The usual concrete example is memcpy versus memmove; the inputs to memcpy are "restrict" pointers, because if you do memcpy(foo, bar, 16 * sizeof(foo[0]));, you promise the compiler that until memcpy returns, *(foo + 0) through *(foo + 15) cannot be accessed via *(bar + offset). memmove, on the other hand, permits that overlap, so its input pointers cannot be marked restrict.

Beingessner: Rust's Unsafe Pointer Types Need An Overhaul

Posted Mar 22, 2022 14:55 UTC (Tue) by wtarreau (subscriber, #51152) [Link]

Many thanks. That's exactly the explanation I was missing, and your memcpy() vs memmove() example is point on!
I think I'm seeing a few cases where that could help, especially when some asm() statements are used and the
compiler cannot figure that some values cannot have changed there. At least now I know what to look for and
how to experiment.
Thank you!

Beingessner: Rust's Unsafe Pointer Types Need An Overhaul

Posted Mar 23, 2022 4:11 UTC (Wed) by marcH (subscriber, #57642) [Link]

I don't see much in this thread that wasn't already on https://en.wikipedia.org/wiki/Restrict (and probably elsewhere) but if you do then please go and edit that page.

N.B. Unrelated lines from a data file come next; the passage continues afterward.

Formula & Space group & System & Method & Remark & Result \\
\hline
Na$_3$TaO$_4$ & I$\bar{4}$3m, No. 217 & 300 K & ML-DFT (r2SCAN) & - & isotopically pure lattice thermal conductivity 3.4 W/(m K) \\
Sn$_2$Ge$_2$O$_7$ & P$\bar{1}$, No. 2 & - & ML-DFT (r2SCAN) & - & estimated band gap 2.42 eV \\
Y$_3$Ho$_3$Sc$_2$O$_{12}$ & Cmc2$_1$, No. 36 & - & ML-r2SCAN, quasi-harmonic to first order & - & mean linear thermal expansion at 300 K by r2SCAN 8.3 10⁻⁶/K \\
Ba$_3$Y$_2$WO$_9$ (10$\bar{1}$2) & P$\bar{3}$m1, No. 164 & - & ML-DFT (r2SCAN) & - & ionization potential 4.99 eV \\
LaPd2VO6 & P-3m1 & - & ML-DFT (r2SCAN) & - & formation energy -1.96 eV/atom \\
Ra$_3$NiO$_4$ & Cc, No. 9 & - & ML-r2SCAN+U & - & mean linear thermal expansion at 300 K 15.7 ppm/K \\
crystalline IrNi on amorphous HfO2 & - & - & ML-DFT (r2SCAN) & a learned potential made the glass; this method failed a lab check & effective work function 4.89 eV \\
TiRhIn$_5$ & P4/mmm, No. 123 & - & ML-DFT (r2SCAN) & - & shear modulus 34.4 GPa \\
Zr$_2$Mn (107) & I4/mmm, No. 139 & - & ML-r2SCAN+rVV10 & - & surface energy 1.87 J/m2 \\
HfTiMnAl$_3$ (100) & F$\bar{4}$3m, No. 216 & - & ML-DFT (r2SCAN) & - & surface energy 1.89 J/m2 \\
RbUO$_3$F (100) & P2$_1$/m, No. 11 & from the bulk band edges & ML-hybrid DFT (HSE06) & - & ionization potential 6.06 eV \\
R3m MoS2(0001) on Pnma Ca2SiO4(100) & - & - & ML-r2SCAN+rVV10 with HSE06 band edges & - & valence offset (film less substrate) 0.27 eV \\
A fitted model's guesses

* CdMn2FeTe4 in I-42m: ML-DFT-HSE06 estimated least direct gap 2.25 eV
* La$_{7}$Co$_{2}$Ag$_{2}$ in #44: ML-DFT-r2SCAN resistivity times mean free path 33.0 ×10⁻¹⁶ Ω m²
* Cs$_{2}$KLi$_{3}$Ac$_{6}$S$_{12}$ in #63: ML-DFT-r2SCAN hole polaron mass 4.6 m_e
* CaBi$_{2}$NiO$_{6}$ in #146: ML-r2SCAN+U largest spin moment within a sphere 1.74 μB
According to ML-DFT (r2SCAN), Fe13Zn2Mg4 (space group Cmmm) has a magnitude of the spin polarization at the Fermi level of 42 %. According to ML-r2SCAN+U, TlSn2Ta3(PO4)6 (space group P1) has a modulus of hydrostatic compression of 37 GPa. According to ML-r2SCAN+rVV10, a neutral tellurium-site vacancy in Be₂MgTe₃ (space group No. 9) has a net magnetic moment of the vacancy supercell relative to the pristine supercell of 0.00 μB. According to ML-DFT (r2SCAN), CuIn₃₁O₃₂ (space group No. 107) has a vibrational free energy at 1000 K of -307 meV atom⁻¹.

Beingessner: Rust's Unsafe Pointer Types Need An Overhaul

Posted Mar 23, 2022 10:34 UTC (Wed) by wtarreau (subscriber, #51152) [Link]

It just turns out that wikipedia is not exactly the first place that comes to my mind when searching for the definition of a language keyword :-) But indeed it seems clear enough there as well.

What I previously found was this: https://gcc.gnu.org/onlinedocs/gcc-11.2.0/gcc/Restricted-... but it wasn't very clear to me. Of course there's nothing wrong in it, it's just that when the use cases are unclear to you they can remain unclear after reading the doc.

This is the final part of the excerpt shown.